There’s an underlying complexity now to content marketing now that didn’t exist a couple of years ago. It used to be very much like okay, like I said before, you can’t just whack some stuff on your website, copy a link and shout about it in social channels and people will come and they’ll love it. And they’ll join a community or they’ll download something or they’ll give you an email address. It was very, very simple. You had to really be bad at it, six or seven years ago, to not to get some kind of success even if you knew what you were trying to do.

And I still think it’s possible to start from scratch and be very, very successful but it’s definitely not about producing more content.
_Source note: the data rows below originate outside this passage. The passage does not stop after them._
Relaxed structures from a DFT study of Be on Ga's site at the Ga core of the 90° Shockley partial in GaAs (F-43m)

They can include metastable forms and reference structures, such as a clean host or a free molecule. Learned potentials proposed many of the starting structures, and made any amorphous part.

The defect in the dipole's cell (As288BeGa287, charge +2, net moment 1 μB), relaxed in r2SCAN:
576
Lattice="19.6274 -19.6999 0.0151 21.968 19.6999 -0.0305 0 0 16.0337" pbc="T T T"
As 20.433 -16.825 0.018
Ga 22.719 -15.99 0.022
As 15.679 -13.535 0.014
As 22.619 -13.535 0.013
Ga 17.999 -12.71 0.014
Ga 24.896 -12.671 0.006
As 10.98 -10.259 0.024
As 17.967 -10.249 0.006
Ga 20.286 -9.433 0.004
Ga 29.505 -6.198 0.013
Ga 8.608 -6.117 0.02
As 29.563 -3.742 0.006
As 8.531 -3.649 0.026
Ga 3.816 -2.869 0.023
Ga 1.116 0.419 0.032
Be 14.51 0.678 -0.002
As 35.447 2.823 0.004
As 7.621 2.89 -0.001
Ga 37.758 3.708 -0.008
As 30.599 6.102 0.029
As 16.688 6.162 -0.009
As 23.58 6.165 -0.009
Ga 18.991 6.976 -0.012
Ga 25.912 6.978 -0.002
Ga 32.937 6.95 0
As 12.135 9.412 -0.016
As 19.016 9.425 -0.004
As 25.95 9.44 -0.003
Ga 14.431 10.209 0.02
Ga 21.316 10.259 -0.01
Ga 28.277 10.261 0.011
As 21.281 12.715 -0.011
As 28.257 12.73 -0.002
Ga 16.691 13.464 -0.013
Ga 23.585 13.54 -0.011
As 23.48 15.997 -0.018
Ga 18.854 16.798 -0.019
As 3.466 -0.416 0.099
Ga 7.997 0.428 0.093
Ga 30.584 3.616 0.082
As 14.406 12.645 0.064
Ga 31.874 -3.016 0.212
As 32.432 -0.627 0.723
As 34.726 -0.619 1.741
Ga 11.082 0.671 1.755
As 12.24 -3.595 1.878
Ga 14.66 -2.794 1.942
As 28.786 -0.475 1.94
As 15.017 -0.345 1.88
Ga 24.323 0.43 1.922
As 10.916 3.054 1.948
Ga 8.686 7.033 1.949
As 16.985 -16.818 2.016
Ga 19.287 -15.984 2.022
As 19.169 -13.532 2.016
As 26.038 -13.497 1.996
Ga 14.47 -12.751 2.018
Ga 21.471 -12.711 2.015
As 14.466 -10.268 2.011
As 21.437 -10.257 2.006
As 28.301 -10.242 1.988
Ga 30.614 -9.503 1.996
Ga 9.814 -9.405 2.031
Ga 16.799 -9.438 2.013
Ga 23.736 -9.428 2.005
As 30.606 -7.079 2.002
As 16.841 -6.968 2.01
As 23.766 -6.977 1.998
As 9.825 -6.911 2.021
Ga 19.178 -6.155 2.003
Ga 26.07 -6.168 1.995
Ga 12.174 -6.082 1.954
As 5.035 -3.668 2.033
As 19.304 -3.695 2.001
As 26.163 -3.713 1.989
Ga 35.108 -3.038 2.006
Ga 21.642 -2.86 1.99
Ga 28.468 -2.932 2.006
As 21.967 -0.412 1.967
Ga 17.39 0.411 1.968
Ga 39.283 0.43 1.979
As 4.237 2.874 2.011
As 17.689 2.862 1.975
As 24.63 2.874 1.977
Ga 34.155 3.569 2.008
Ga 20.004 3.697 1.982
Ga 27.005 3.669 1.991
Ga 6.48 3.767 1.98
Ga 13.249 3.76 1.956
As 27.084 6.138 1.996
As 34.1 6.069 1.996
As 13.262 6.191 1.981
As 20.119 6.151 1.992
Ga 29.433 6.938 2.039
Ga 15.564 6.974 1.996
Ga 22.431 6.987 1.994
As 15.575 9.41 2.017
As 22.47 9.445 1.996
As 29.46 9.425 2.015
Ga 17.868 10.234 2
Ga 24.787 10.27 1.998
As 17.833 12.682 2.002
As 24.765 12.733 1.996
Ga 20.118 13.521 1.994
Ga 27.084 13.567 2.003
As 20.01 15.975 1.984
Ga 22.291 16.815 1.985
As 21.976 19.273 1.998
Ga 32.892 -6.302 2.11
Ga 7.354 -2.796 2.065
Ga 4.668 0.432 2.08
As 31.706 2.77 2.135
As 32.856 -3.872 2.236
As 7.073 -0.334 2.22
Ga 31.031 0.396 2.448
As 11.762 -0.421 3.806
Ga 11.143 -2.836 3.933
As 38.083 -0.432 3.919
Ga 27.642 0.405 3.896
Ga 35.697 0.413 3.88
As 20.442 -16.824 4.026
Ga 22.728 -15.99 4.032
As 15.675 -13.546 4.018
As 22.615 -13.541 4.02
Ga 17.997 -12.719 4.018
Ga 24.901 -12.712 4.016
As 10.98 -10.27 4.028
As 17.969 -10.26 4.012
As 24.861 -10.269 4.008
Ga 27.153 -9.467 3.997
Ga 13.304 -9.403 4.008
Ga 20.287 -9.44 4.009
As 20.326 -6.983 4.002
As 27.156 -7.037 4
As 13.325 -6.913 3.988
Ga 29.467 -6.332 4.005
Ga 22.638 -6.153 4
Ga 15.675 -6.108 4.001
Ga 8.666 -6.034 4.033
As 29.46 -3.918 3.994
As 36.241 -3.77 4.029
As 22.757 -3.698 3.992
As 15.764 -3.631 3.991
As 8.678 -3.522 4.042
Ga 3.795 -2.876 4.027
Ga 18.15 -2.855 3.994
Ga 25.072 -2.873 3.989
As 3.481 -0.418 4.043
As 18.463 -0.407 4.003
As 25.34 -0.421 3.962
Ga 1.147 0.424 4.009
Ga 20.835 0.425 3.98
Ga 14.07 0.453 3.971
As 28.145 2.827 4.018
As 14.29 2.896 3.974
As 21.135 2.871 3.984
As 35.417 2.855 3.996
As 7.553 3.003 4.016
Ga 16.597 3.7 3.982
Ga 23.475 3.703 3.982
Ga 37.755 3.697 3.981
Ga 9.801 3.875 3.999
As 16.678 6.147 4.001
As 23.587 6.163 3.992
As 9.829 6.284 3.958
Ga 32.939 6.936 4.009
Ga 12.138 7.013 3.984
Ga 18.982 6.968 3.995
Ga 25.921 6.984 3.997
As 12.132 9.439 3.997
As 19.012 9.417 4
As 25.965 9.453 3.999
Ga 14.44 10.196 4.03
Ga 21.311 10.253 4
Ga 28.296 10.289 4.011
As 21.276 12.708 3.998
As 28.301 12.775 4.003
Ga 16.691 13.48 4.014
Ga 23.578 13.534 3.997
As 23.466 15.989 3.991
Ga 18.856 16.816 3.981
Ga 30.568 3.608 4.13
As 30.593 6.094 4.072
As 14.424 12.623 4.073
Ga 31.669 -3.044 4.239
Ga 8.062 0.622 4.33
As 31.152 -0.639 4.767
Ga 10.287 0.644 5.406
As 28.848 -0.624 5.754
As 34.782 -0.482 5.928
Ga 39.258 0.419 5.933
As 10.929 2.958 5.929
As 16.962 -16.826 6.02
Ga 19.272 -15.996 6.027
As 19.159 -13.541 6.025
As 26.037 -13.491 6.036
Ga 14.508 -12.709 6.022
Ga 21.464 -12.72 6.025
As 21.429 -10.266 6.017
As 14.484 -10.24 6.009
As 28.302 -10.237 6.006
Ga 30.611 -9.483 6.021
Ga 9.814 -9.41 6.033
Ga 16.812 -9.423 6.01
Ga 23.728 -9.44 6.011
As 30.606 -7.055 6.031
As 16.848 -6.958 5.995
As 23.754 -6.992 6.007
As 9.826 -6.917 6.034
Ga 19.183 -6.152 6.001
Ga 26.057 -6.198 6.005
Ga 12.172 -6.084 6.013
As 26.125 -3.753 6.002
As 5.003 -3.702 6.025
As 19.307 -3.695 5.988
As 12.228 -3.592 6.015
Ga 28.426 -3.028 5.98
Ga 21.644 -2.862 5.993
Ga 35.083 -2.946 6.016
Ga 7.308 -2.827 6.035
Ga 14.636 -2.813 6.031
As 21.954 -0.413 5.982
Ga 17.341 0.425 6.028
Ga 24.285 0.44 5.977
As 4.226 2.882 6.032
As 17.689 2.866 5.994
As 24.608 2.883 5.995
Ga 20.014 3.695 5.991
Ga 26.97 3.696 5.993
Ga 34.235 3.686 6.038
Ga 6.478 3.773 6.041
Ga 13.209 3.757 5.964
As 34.154 6.148 6.012
As 13.253 6.189 5.986
As 20.118 6.15 5.999
As 27.071 6.157 6.009
Ga 8.691 7.035 5.983
Ga 15.558 6.971 6.007
Ga 22.433 6.979 5.997
Ga 29.417 6.965 6.048
As 15.575 9.407 6.032
As 22.468 9.436 6.002
As 29.453 9.443 6.023
Ga 17.872 10.225 6.006
Ga 24.784 10.256 6.003
As 17.843 12.669 6.006
As 24.754 12.716 6.001
Ga 20.121 13.53 6
Ga 27.069 13.541 6.003
As 20.012 15.987 5.99
Ga 22.295 16.825 5.994
As 21.989 19.285 5.975
Ga 32.901 -6.29 6.087
As 6.788 -0.407 6.148
As 14.936 -0.354 6.111
Ga 4.491 0.426 6.091
As 31.907 2.821 6.149
As 32.869 -3.857 6.168
Ga 32.553 0.44 6.457
As 10.278 -0.389 7.703
Ga 10.841 -2.812 7.937
As 25.494 -0.418 7.918
Ga 27.893 0.418 7.887
Ga 35.937 0.388 7.884
Ga 9.856 3.804 7.944
As 20.429 -16.825 8.036
Ga 22.714 -15.989 8.043
As 15.679 -13.534 8.031
As 22.617 -13.534 8.032
Ga 17.998 -12.709 8.03
Ga 24.895 -12.67 8.027
As 10.979 -10.261 8.041
As 17.966 -10.248 8.02
As 24.875 -10.229 8.018
Ga 13.312 -9.43 8.018
Ga 20.286 -9.434 8.019
Ga 27.174 -9.42 8.009
As 13.353 -6.954 7.997
As 20.322 -6.975 8.011
As 27.199 -6.978 8.013
Ga 15.701 -6.15 8.008
Ga 29.507 -6.201 8.029
Ga 8.602 -6.126 8.039
Ga 22.639 -6.15 8.01
As 36.233 -3.794 8.003
As 8.517 -3.659 8.045
As 15.824 -3.689 7.995
As 22.759 -3.69 8
As 29.564 -3.744 8.023
Ga 3.813 -2.869 8.042
Ga 18.187 -2.875 8
Ga 25.08 -2.859 7.999
As 18.52 -0.429 7.982
As 38.237 -0.437 7.972
Ga 1.111 0.419 8.05
Ga 20.849 0.426 7.98
As 35.447 2.823 8.021
As 7.623 2.899 8.021
As 21.137 2.873 7.997
As 28.179 2.856 7.975
As 14.318 3.02 8
Ga 16.637 3.747 7.998
Ga 23.472 3.712 7.999
Ga 37.758 3.708 8.009
As 30.598 6.101 8.046
As 9.836 6.228 7.972
As 16.699 6.182 8.011
As 23.579 6.165 8.007
Ga 32.937 6.949 8.018
Ga 12.133 6.999 7.992
Ga 19.001 6.989 8.005
Ga 25.911 6.976 8.014
As 12.134 9.423 8.001
As 19.021 9.435 8.013
As 25.948 9.438 8.014
Ga 14.432 10.212 8.037
Ga 21.32 10.264 8.007
Ga 28.274 10.257 8.028
As 21.283 12.719 8.006
As 28.251 12.726 8.015
Ga 16.692 13.466 8.004
Ga 23.586 13.541 8.006
As 23.478 15.997 8
Ga 18.855 16.799 7.998
As 3.46 -0.417 8.118
Ga 7.936 0.438 8.129
Ga 30.584 3.616 8.098
As 14.407 12.648 8.081
Ga 31.875 -3.017 8.229
Ga 13.95 0.63 8.18
As 32.433 -0.627 8.74
Ga 11.554 0.645 9.492
As 34.727 -0.618 9.758
As 12.236 -3.59 9.891
Ga 24.329 0.43 9.932
As 10.956 2.979 9.941
As 16.984 -16.818 10.034
Ga 19.285 -15.983 10.041
As 19.167 -13.531 10.033
As 26.04 -13.497 10.016
Ga 14.47 -12.751 10.036
Ga 21.47 -12.71 10.033
As 14.465 -10.268 10.029
As 21.436 -10.256 10.023
As 28.301 -10.242 10.006
Ga 30.614 -9.503 10.018
Ga 9.815 -9.404 10.049
Ga 16.799 -9.439 10.028
Ga 23.735 -9.426 10.023
As 30.607 -7.078 10.021
As 16.84 -6.969 10.025
As 23.765 -6.975 10.015
As 9.827 -6.91 10.038
Ga 19.178 -6.159 10.017
Ga 26.069 -6.165 10.013
Ga 12.174 -6.079 9.97
As 19.307 -3.698 10.012
As 26.162 -3.711 10.005
Ga 35.109 -3.037 10.023
Ga 21.644 -2.86 10.003
Ga 28.469 -2.932 10.022
Ga 14.666 -2.843 9.98
As 28.785 -0.475 9.956
As 15.15 -0.412 10.037
As 21.975 -0.412 9.972
Ga 17.474 0.43 9.99
Ga 39.284 0.431 9.997
As 4.235 2.874 10.03
As 17.707 2.876 10.003
As 24.631 2.876 9.993
Ga 34.155 3.569 10.026
Ga 20.021 3.705 10.003
Ga 27.006 3.67 10.007
Ga 6.479 3.766 10
Ga 13.212 3.842 10.005
As 27.085 6.139 10.013
As 34.099 6.069 10.013
As 20.124 6.157 10.009
As 13.268 6.252 10.014
Ga 8.689 7.033 9.967
Ga 15.578 6.992 10.02
Ga 22.436 6.99 10.011
As 15.582 9.424 10.036
As 22.472 9.447 10.013
As 29.46 9.426 10.032
Ga 17.874 10.244 10.019
Ga 24.788 10.271 10.016
As 17.835 12.69 10.02
As 24.765 12.733 10.013
Ga 20.121 13.525 10.012
Ga 27.083 13.566 10.022
As 20.012 15.978 10.002
Ga 22.292 16.817 10.004
As 21.977 19.274 10.019
Ga 32.892 -6.301 10.128
As 5.033 -3.671 10.051
Ga 7.351 -2.8 10.09
Ga 4.655 0.43 10.103
Ga 29.434 6.938 10.056
As 31.706 2.77 10.152
As 32.856 -3.871 10.254
As 7.051 -0.343 10.252
Ga 31.03 0.396 10.465
As 11.811 -0.385 11.74
As 38.083 -0.431 11.937
Ga 27.641 0.406 11.912
Ga 35.697 0.413 11.897
As 20.441 -16.824 12.044
As 15.675 -13.545 12.035
As 22.615 -13.541 12.038
Ga 17.996 -12.719 12.034
Ga 24.9 -12.711 12.032
As 10.98 -10.268 12.046
As 17.969 -10.259 12.029
As 24.861 -10.268 12.025
Ga 27.153 -9.466 12.014
Ga 13.303 -9.4 12.026
Ga 20.287 -9.44 12.026
As 20.325 -6.982 12.019
As 27.155 -7.036 12.017
As 13.326 -6.907 12.006
Ga 29.466 -6.332 12.024
Ga 22.637 -6.151 12.017
Ga 15.681 -6.12 12.025
Ga 8.674 -6.021 12.05
As 29.459 -3.918 12.012
As 36.241 -3.769 12.047
As 22.756 -3.695 12.008
As 15.78 -3.649 12.026
Ga 3.796 -2.877 12.046
Ga 18.164 -2.861 12.01
Ga 25.071 -2.871 12.006
Ga 11.177 -2.785 11.952
As 18.526 -0.417 12.019
As 25.338 -0.418 11.978
Ga 1.148 0.424 12.032
Ga 20.876 0.426 11.998
As 28.144 2.828 12.035
As 14.297 2.889 11.971
As 21.145 2.875 12.005
As 35.417 2.855 12.014
As 7.569 2.997 12.026
Ga 16.596 3.699 12.011
Ga 23.482 3.707 12.001
Ga 37.754 3.697 11.999
Ga 9.829 3.849 11.972
As 16.684 6.148 12.02
As 23.591 6.166 12.01
As 9.838 6.265 11.963
Ga 32.939 6.937 12.027
Ga 12.137 7.022 12.023
Ga 18.985 6.969 12.014
Ga 25.924 6.987 12.014
As 12.131 9.446 12.025
As 19.014 9.418 12.018
As 25.968 9.457 12.016
Ga 14.44 10.199 12.049
Ga 21.313 10.255 12.018
Ga 28.3 10.294 12.028
As 21.277 12.709 12.016
As 28.307 12.78 12.02
Ga 16.692 13.482 12.032
Ga 23.579 13.534 12.015
As 23.467 15.989 12.009
Ga 18.856 16.817 11.999
Ga 22.727 -15.99 12.05
As 8.699 -3.507 12.056
As 3.481 -0.418 12.071
Ga 14.102 0.433 12.064
Ga 30.568 3.608 12.147
As 30.594 6.095 12.089
As 14.424 12.625 12.091
Ga 31.668 -3.043 12.256
Ga 8.07 0.612 12.338
As 31.15 -0.639 12.784
Ga 10.331 0.681 13.342
As 28.846 -0.623 13.772
As 34.781 -0.482 13.944
As 10.941 2.978 13.933
As 16.962 -16.826 14.038
Ga 19.272 -15.995 14.045
As 19.158 -13.54 14.042
As 26.04 -13.495 14.05
Ga 14.507 -12.708 14.039
Ga 21.463 -12.72 14.042
As 21.428 -10.265 14.034
As 14.484 -10.239 14.026
As 28.304 -10.243 14.019
Ga 30.61 -9.48 14.044
Ga 16.814 -9.426 14.03
Ga 23.727 -9.438 14.027
As 16.851 -6.964 14.019
As 23.752 -6.99 14.024
As 9.833 -6.907 14.05
Ga 19.185 -6.153 14.021
Ga 26.056 -6.197 14.022
Ga 12.178 -6.062 14.03
As 26.123 -3.752 14.019
As 5.012 -3.7 14.042
As 19.312 -3.695 14.01
As 12.245 -3.566 14.037
Ga 28.424 -3.027 13.997
Ga 21.648 -2.861 14.012
Ga 35.082 -2.946 14.033
Ga 7.321 -2.828 14.046
As 21.964 -0.413 14.013
Ga 17.392 0.411 14.023
Ga 24.291 0.441 14
Ga 39.257 0.419 13.951
As 4.234 2.88 14.045
As 17.693 2.862 14.017
As 24.611 2.884 14.015
Ga 13.243 3.717 13.989
Ga 20.01 3.695 14.011
Ga 26.972 3.698 14.011
Ga 6.486 3.769 14.046
As 20.121 6.149 14.016
As 34.154 6.148 14.029
As 13.261 6.16 14.008
As 27.074 6.159 14.026
Ga 8.695 7.026 13.985
Ga 15.555 6.968 14.024
Ga 22.435 6.98 14.015
As 15.575 9.405 14.049
As 22.469 9.436 14.02
As 29.456 9.447 14.04
Ga 17.871 10.222 14.023
Ga 24.786 10.258 14.021
As 17.843 12.667 14.024
As 24.757 12.717 14.018
Ga 20.121 13.529 14.018
Ga 27.073 13.543 14.019
As 20.012 15.987 14.007
Ga 22.294 16.825 14.011
As 21.987 19.285 13.994
Ga 9.817 -9.403 14.05
As 30.604 -7.052 14.051
Ga 32.9 -6.29 14.105
Ga 14.666 -2.791 14.06
Ga 4.511 0.424 14.113
Ga 34.235 3.686 14.056
Ga 29.419 6.969 14.065
As 32.868 -3.857 14.185
As 6.814 -0.407 14.169
As 15.018 -0.346 14.158
As 31.907 2.822 14.166
Ga 32.552 0.44 14.473
As 10.411 -0.345 15.721
As 25.495 -0.418 15.942
Ga 27.893 0.419 15.906
Ga 35.935 0.388 15.9
Ga 9.835 3.815 15.932
As 24.875 -10.23 16.033
Ga 13.312 -9.426 16.034
Ga 27.175 -9.424 16.022
As 20.322 -6.974 16.03
As 27.199 -6.98 16.028
As 13.354 -6.949 16.012
Ga 15.702 -6.148 16.029
Ga 22.639 -6.149 16.028
As 36.232 -3.795 16.02
As 15.833 -3.69 16.02
As 22.759 -3.689 16.021
Ga 18.192 -2.869 16.02
Ga 25.08 -2.859 16.018
Ga 10.857 -2.794 15.971
As 18.523 -0.424 16.015
As 38.235 -0.438 15.989
Ga 20.846 0.425 16.009
As 14.307 2.853 16.001
As 21.135 2.872 16.016
As 28.18 2.857 15.993
Ga 16.586 3.725 16.012
Ga 23.469 3.711 16.018
As 9.835 6.236 15.984
Ga 12.14 6.985 16.003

It’s definitely not about just going, “oh well shit, I like to write and I know some people and I’m going to write some stuff and I’m going to put it out there.” Our experience is consumerism and it’s typically now through discovery, and that discovery may be contextual ads served up to us, it may be inline feed ads on Facebook, for example, so that’s where you’re competing against people’s mums and their brothers and their friends and the disaster in Turkey and whatever, you’ve got these other things that are getting pushed in, in a contextual way, and they’re speaking to that person, in an understanding way, they’re recognising who that person is as an individual.

And the promise of social platforms now and certainly Facebook’s ability to target down to an individual level for example, it’s so much more extraordinarily than your ability to create content for every single person on the planet. So there’s a line there that’s, it’s almost like the ecosystem has outgrown your financial capability to actually use it to that extent. So you’ve got to find a happy medium whereby you can still create purposeful and intentional content but unless you really have invested in knowing, and I can’t emphasise this enough, obviously because I’ve said it 6 or 7 times in the last 20 minutes, but if you don’t spend the time really knowing the things that are going to get your audience fired up or resonating then you’re just one of the thousands of other stories that aren’t quite that personal to them any more and just get thumbed over, even if you manage to get in someone’s feed and pay for it.

So it’s almost as if the stakes have been raised at every single level. Now when the stakes get raised, it’s “Oh shit, we’ve got to do more and more and more.” That’s absolutely when you have to do the opposite and just do a lot less.

And I would advise anyone to do all they can to declass our things. Not do five things, just do one thing. Start from a very simple premise and reduce the frequency and just focus on quality, consistency, and things you have a heightened degree of confidence are going to engage with a person. And test everything. A/B testing is iterative responses, even if you spend the time developing a strategy, you recognised that that’s just a hypothesis, that’s not the way the world is going to work until you actually put it into action.

And even if you have a strategy and it’s worked, it’s not going to work the same way in six months time. Because these platforms that we’re playing in are constantly changing. I don’t know how many updates that the Twitters and Facebooks and LinkedIns have made this year but it’s at least one a week from all of them that can have a significant impact on the financial viability of a certain tactic or not.